I am a sucker for a good tomato sauce. The excellent slurp of a perfectly balanced, deeply savoury red sauce and spaghetti. It is a cliché of every American-Italian character in every thing ever. A great red sauce though, just like mamma used to make, is essential in your repertoire. I tend to favour Marcella Hazan’s three ingredient recipe for east, tomatoes, butter and a peeled onion, simmered together until delectable. There’s no chopping so it is EASY. If you’re looking for a more involved red sauce, the roasted tomato and anchovy bucatini is the other end of the spectrum to Hazan’s.
The decent quality tomatoes are first slow cooked in the oven, in a LOT of olive oil. I specify decent because it makes a big difference to the potency of the sauce, so it’s worth splashing out a bit.
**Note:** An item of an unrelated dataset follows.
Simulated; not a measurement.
{"formula": "La2CuIrO6", "space_group": "C2/m", "property": "Bader charges", "method": {"name": "r²SCAN+U (U = 3 eV on Cu), with Bader's analysis of the density", "program": "our DFT code", "known_error": "In our tests on over 100 crystals, our DFT code's and VASP's mean charges of an element differed by 0.01 e in the median, and by about 0.3 e at most, in perchlorates, where our DFT code's match a calculation with all the electrons."}, "notes": ["Sites are numbered by element in the order of the structure's list, and are given only where an element's atoms differ by 0.05 e or more.", "A Bader charge is not an oxidation state: in a salt it's usually smaller, and in an alloy it also counts how the atoms share the space.", "Our own script averages the atoms' charges, and gives any maximum of the density on a bond between two like atoms of a non-metal or metalloid to those atoms.", "The values leave out spin–orbit coupling.", "The remaining notes are on the crystal's structure and ground state.", "With spin–orbit coupling a gap in r²SCAN+U is usually too narrow, so it needn't be nearer the real one than the gap without.", "The magnetic orders were compared without spin–orbit coupling, which is strong on Ir, and can change which is lowest.", "r²SCAN+U can choose the wrong magnetic order, or give one to a crystal that really has none.", "Where Cu is beyond divalent, the gap and the moments can be false: r²SCAN with a U gave both to LaCuO₃, whose films are paramagnetic metals (Wang et al., arXiv:2504.07369, 2025)."], "caution": "The crystal's structure or ground state is in some doubt; see the notes after the results.", "structure": {"cell": {"a": 10.276, "b": 5.381, "c": 5.472, "beta": 123.3}, "sites": [["La", "4i", 0.2537, 0, 0.7418], ["Cu", "2a", 0, 0, 0], ["Ir", "2d", 0, 0.5, 0.5], ["O", "4i", 0.2654, 0, 0.1793], ["O", "8j", 0.0581, 0.2485, 0.3107]], "relaxed_in": "r²SCAN+U (U = 3 eV on Cu)", "starting_structure": "a calculated one from the Alexandria database"}, "values": {"mean_charges_e": {"La": 2.15, "Cu": 1.18, "Ir": 1.72, "O": -1.2}, "charges_of_unlike_sites_e": {"O1": -1.24, "O2": -1.18}, "mean_basin_volumes_Å3": {"La": 17.9, "Cu": 8.9, "Ir": 12.0, "O": 11.6}}, "ground_state": {"method": "r²SCAN+U", "program": "our DFT code", "energy_above_hull_meV_per_atom": 35, "magnetic_order": "antiferromagnetic", "kind_of_order_is_decided_in_this_method": false}, "notes_on_the_results": {"notes": ["The remaining notes are on the crystal's structure and ground state.", "Another structure of this formula, one built by analogy with a form of La₂CuSnO₆, in space group P2_1/m, lies 17 meV per atom below the crystal.", "The magnetic order is undecided, since the lowest states are too close to rank with confidence.", "The gap depends on the order: in r²SCAN+U and on the same k-points, another state, with a net moment of 2.0 μB per formula unit, has a gap that is 0.17 eV narrower.", "The crystal has moments on Ir, which has no U, and in our tests on such compounds the gap in r²SCAN+U was typically a third of HSE06's."]}, "run_times": {"this_property": ["Our DFT code, r²SCAN+U single point with Bader charges (20 atoms, 150 k-points, spin-polarised): 42 s on 16 vCPUs (Intel Xeon)."]}}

The slow roast in olive oil – really just confit – concentrates the tomatoes’ flavour and leaves them somewhere between fresh and sun-dried. At this point, the tomatoes can be used for anything, they’re bloody delicious.
Waste not ,want not
This recipe uses a lot of olive oil but it can be bottled back up for other uses. it takes on all the wonderful tomato and herb flavour. Use it to roast croutons, to drizzle over salads, or to make strapatsada and you won’t be sorry.
Once your tomatoes are made, which can be done days ahead, the rest of the sauce is quite orthodox. Fry onions (preferably the delicious tomato cooking oil), add anchovies, add tomato paste, add your drained slow roast tomatoes and leave to simmer until your sauce thickens. Add the cooked pasta to the pan with some of the starchy water. Swirl about over the heat until the sauce sticks to the pasta. Top with parmesan, or some pangrattato if you don’t do dairy.
The bucatini isn’t strictly necessary, spaghetti will do in these trying times. I like the extra slurpy-ness of bucatini if you can get it though.
I reckon you could replace the savouriness of the anchovy with a a half a dozen black olives blitzed with a tsp of marmite – but this is untested and if you are able to eat anchovies, you should do it properly.
Alison has mercifully made a video of her making the recipe on her youtube, but the proper text recipe is in Roman’s Dining In.